====== PASSAGE PROVIDED ======

We heard all the 'pragmatic' arguments then, too; that it will destroy
our effectiveness, that we won't be able to negotiate any more with the
other side, that it will make us look ridiculous, etc. And these arguments
were often made by well intentioned persons who secretly hated the idea
of logging in National Forests too, but were afraid that it would
somehow 'hurt the Club' if we dared to say it out loud. They knew
it was the right thing to do, but they were afraid understandably,
to say it.
The measure passed, and the Club now stands for no more of the logging
that we have always hated and which we always knew was wrong and harmful.
We took a stand. The Club has done very little since that one to actually
try to implement it - but our stand has given heart to others who are.
I suggest that it may be the same here. It if passes, at least we have
taken a stand, one which most of us instinctively know is the right
thing for this earth, our earth. If not at least we tried.
I hate the idea that the debate over what may or may not be fair and
reasonable levels of immigration into the United States might polarize
us, or take our attention and energy away from other important issues.
I hope that that isn't the case, and my 30+ years with the Club and
many similar debates (e.g., I remember the mass resignations in
the 1970s when we endorsed a labor strike against Shell over working
conditions) tells me that in the end, we will survive this one too.
Our Board and staff and groups and chapters will either do or not do
something about this part of our country's population/land destruction
problem. We are not all-powerful in any event; we are just a great
institution made up of many committed people who love and care for
the earth, and who want justice for it and for all the wonderful
life forms (including ourselves) that it supports. We are all trying
to do the very best we can even if we can't do everything.

======

**EXERCISE DETAILS:**
Using the text about the Club's logging stand and immigration debate, please mark each statement below yes if it agrees with the text or no if it does not, and quote the exact words that decide it. 1. The measure on logging was voted down. 2. The Club endorsed a labor strike against Shell in the 1970s. 3. The writer has been with the Club for less than twenty years.

====== PROVIDED INFORMATION ======

Relaxed structures: I-42d SiO2(100) on P-4m2 AlGaAs2(100) [zincblende (110)]

2 cells of SiO2(100) on 3 of AlGaAs2(100), with [001] along [011]; the film is strained by +0.3% and −4.9% in the plane and +1.4% along its normal. The learned potential PET-MAD placed the film on the substrate, for up to three pairs of terminations. DFT then relaxed up to 6 Å on each side of the interface, with the rest of the substrate held and the rest of the film rigid, and the same atoms of each slab alone.

The strained slab of I-42d SiO2(100) alone (64 O and 32 Si atoms), relaxed in r2SCAN+rVV10:
96
Lattice="3.9959 5.6719 0 -7.9918 5.6719 0 0 0 33.6" pbc="T T F"
O -1.086 4.68 7.076
O -5.066 7.477 7.09
O 1.077 6.375 7.714
O -2.92 9.201 7.705
Si -0.499 5.886 7.765
Si -4.493 8.7 7.762
O 2.581 4.188 8.422
O -1.405 7.036 8.458
Si 1.835 5.527 8.865
Si -2.162 8.377 8.874
O 0.343 5.092 9.611
O -3.661 7.948 9.611
O -5.059 3.601 9.661
O 2.946 6.403 9.657
O -2.286 4.167 9.992
O -6.28 7 9.995
Si 0.175 1.321 10.558
Si -3.821 4.169 10.561
Si -0.765 4.303 10.569
Si -4.761 7.146 10.571
O -0.185 2.85 10.916
O -4.167 5.701 10.924
O 0.189 0.44 11.922
O -3.811 3.279 11.92
O -0.836 5.191 11.924
O -4.836 8.035 11.925
O 1.673 5.659 12.506
O -2.323 8.493 12.506
Si 0.171 5.654 13.101
Si 3.176 5.662 13.101
Si -3.824 8.49 13.101
Si -0.82 8.498 13.101
O -0.329 7.074 13.669
O -4.325 9.91 13.669
O -0.79 1.017 14.342
O -4.785 3.853 14.342
O 0.142 4.626 14.342
O -3.853 7.462 14.342
O -2.323 4.245 14.999
O -6.318 7.081 14.999
Si 0.172 1.4 15.577
Si -3.824 4.236 15.577
Si -0.82 4.244 15.577
Si -4.816 7.08 15.577
O -0.329 2.821 16.145
O -4.325 5.656 16.145
O 0.142 0.372 16.818
O -3.853 3.208 16.818
O -0.79 5.271 16.818
O -4.785 8.107 16.818
O 1.673 5.663 17.475
O -2.323 8.499 17.475
Si 0.171 5.654 18.053
Si 3.176 5.662 18.053
Si -3.824 8.49 18.053
Si -0.82 8.498 18.053
O -0.329 7.074 18.622
O -4.325 9.91 18.622
O -0.79 1.017 19.294
O -4.785 3.853 19.294
O 0.142 4.626 19.295
O -3.853 7.462 19.295
O -2.323 4.245 19.951
O -6.318 7.081 19.951
Si 0.172 1.4 20.53
Si -3.824 4.236 20.53
Si -0.82 4.244 20.529
Si -4.816 7.08 20.529
O -0.329 2.821 21.098
O -4.325 5.656 21.098
O 0.134 0.359 21.765
O -3.862 3.195 21.765
O -0.785 5.274 21.775
O -4.781 8.11 21.775
O 1.657 5.822 22.509
O -2.339 8.658 22.509
Si 0.138 5.731 23.007
Si 3.179 5.755 23.045
Si -3.858 8.567 23.007
Si -0.817 8.591 23.045
O -0.436 7.112 23.594
O -4.432 9.947 23.594
O -0.641 1.198 24.203
O -4.637 4.034 24.203
O 0.157 4.575 24.188
O -3.839 7.41 24.188
O -2.261 4.298 25.134
O -6.257 7.134 25.134
Si -0.798 3.784 25.163
Si -4.793 6.62 25.163
Si 0.155 1.133 25.682
Si -3.841 3.969 25.682
O -0.236 2.721 26.158
O -4.232 5.557 26.158
O 0.009 8.433 26.585
O -3.987 11.269 26.585

The interface (18 Al, 36 As, 18 Ga, 64 O and 32 Si atoms), relaxed in r2SCAN+rVV10:
168
Lattice="3.9959 5.6719 0 -7.9918 5.6719 0 0 0 56" pbc="T T F"
As -0.009 1.241 6.589
As -4.005 6.913 6.589
As -0.009 6.913 6.589
Al -2.007 2.427 7.246
Al -6.002 8.099 7.246
Al -2.006 8.099 7.246
Ga 0 0.022 8.737
Ga -3.996 5.694 8.737
Ga 0 5.694 8.737
As -5.995 4.26 8.829
As -1.999 4.26 8.829
As 1.997 4.26 8.829
As -0.003 1.405 10.803
Al -2 2.828 10.829
As -3.999 7.076 10.803
As -0.003 7.076 10.803
Al -5.996 8.499 10.829
Al -2 8.499 10.829
Ga 0 0 12.814
As -1.998 4.251 12.814
As 1.998 4.251 12.814
Ga -3.996 5.672 12.814
Ga 0 5.672 12.814
As -1.998 9.923 12.814
As 0 1.421 14.812
Al -1.998 2.836 14.812
Al 1.998 2.836 14.812
As -3.996 7.093 14.812
As 0 7.093 14.812
Al -1.998 8.508 14.812
Ga 0 0 16.81
As -1.998 4.251 16.81
As 1.998 4.251 16.81
Ga -3.996 5.672 16.81
Ga 0 5.672 16.81
As -1.998 9.923 16.81
As 0 1.421 18.808
Al -1.998 2.836 18.808
Al 1.998 2.836 18.808
As -3.996 7.093 18.808
As 0 7.093 18.808
Al -1.998 8.508 18.808
Ga 0 0 20.806
As -1.998 4.251 20.806
As 1.998 4.251 20.806
Ga -3.996 5.672 20.806
Ga 0 5.672 20.806
As -1.998 9.923 20.806
As 0 1.421 22.804
Al -1.998 2.836 22.804
Al 1.998 2.836 22.804
As -3.996 7.093 22.804
As 0 7.093 22.804
Al -1.998 8.508 22.804
Ga -0.025 5.615 24.746
As -2.047 4.238 24.769
Ga -7.922 5.664 24.756
Ga -4.038 5.697 24.839
As -2.006 9.875 24.845
As 2.053 4.268 24.882
As 0.161 1.542 26.625
Al -1.998 2.679 26.649
As -0.14 7.129 26.653
Al -2.151 8.458 26.869
As -4.062 6.957 26.964
Al -5.885 8.651 27.028
Ga -0.272 5.357 28.261
Ga -3.743 5.143 28.712
Ga -7.545 6.068 28.718
As -1.868 3.617 28.79
As 2.12 4.96 28.773
As -2.034 9.822 28.96
O -6.682 7.27 29.83
O -3.169 6.043 30.194
O -0.397 5.796 30.391
O -4.418 8.536 30.604
Si 1.076 5.157 30.897
Si -5.935 8.05 30.999
Si -2.878 8.845 30.983
Si -1.884 6.107 31.114
O 1.123 3.659 31.488
O -1.873 7.679 31.537
O 1.483 6.211 32.042
O -2.875 9.861 32.251
O -1.866 5.089 32.36
O -5.698 7.217 32.37
O -0.218 1.267 32.874
O -4.352 4.327 32.855
Si -1.767 1.259 33.286
Si -2.827 4.282 33.376
O -2.336 2.752 33.504
Si -5.827 4.288 33.502
Si -6.76 6.983 33.56
O -6.287 5.623 34.295
O -1.867 8.802 34.631
O 1.19 2.448 34.698
O 2.113 6.1 34.668
O -2.807 5.069 34.782
O -0.316 5.647 35.329
O -4.31 8.476 35.336
Si -1.814 5.634 35.915
Si 1.191 5.642 35.914
Si -5.81 8.47 35.915
Si -2.805 8.478 35.914
O 1.682 4.219 36.483
O -2.314 7.055 36.483
O -1.843 4.607 37.156
O 1.221 6.67 37.156
O -5.839 7.443 37.156
O -2.775 9.505 37.156
O -0.312 1.389 37.813
O -4.308 4.225 37.813
Si -1.814 1.38 38.391
Si -5.81 4.216 38.391
Si -2.805 4.224 38.391
Si -6.801 7.06 38.391
O -2.314 2.801 38.959
O -6.31 5.637 38.959
O 1.221 2.416 39.632
O -2.775 5.252 39.632
O 2.153 6.025 39.632
O -1.843 8.861 39.632
O -0.312 5.643 40.289
O -4.308 8.479 40.289
Si -1.814 5.634 40.867
Si 1.191 5.642 40.867
Si -5.81 8.47 40.867
Si -2.805 8.478 40.867
O 1.682 4.219 41.435
O -2.314 7.055 41.435
O -1.843 4.607 42.108
O 1.221 6.67 42.108
O -5.839 7.443 42.108
O -2.775 9.505 42.108
O -0.312 1.389 42.765
O -4.308 4.225 42.765
Si -1.814 1.38 43.343
Si -5.81 4.216 43.343
Si -2.805 4.224 43.343
Si -6.801 7.06 43.343
O -2.314 2.801 43.911
O -6.31 5.637 43.911
O 1.226 2.419 44.589
O -2.77 5.255 44.589
O 2.145 6.011 44.579
O -1.851 8.847 44.579
O -0.328 5.803 45.323
O -4.324 8.639 45.323
Si -1.847 5.712 45.821
Si -5.843 8.548 45.821
Si 1.194 5.735 45.858
Si -2.802 8.571 45.858
O 1.575 4.256 46.408
O -2.421 7.092 46.408
O -1.828 4.555 47.002
O 1.37 6.851 47.017
O -5.824 7.391 47.002
O -2.626 9.687 47.017
O -0.25 1.442 47.947
O -4.246 4.278 47.947
Si -2.783 3.764 47.976
Si -6.779 6.6 47.976
Si 2.166 6.785 48.496
Si -1.83 9.621 48.496
O -2.221 2.701 48.972
O -6.217 5.537 48.972
O 2.02 5.577 49.399
O -1.976 8.413 49.399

======

**WRITTEN SOLUTION:**
1. No: "The measure passed"
2. Yes: "in the 1970s when we endorsed a labor strike against Shell"
3. No: "my 30+ years with the Club"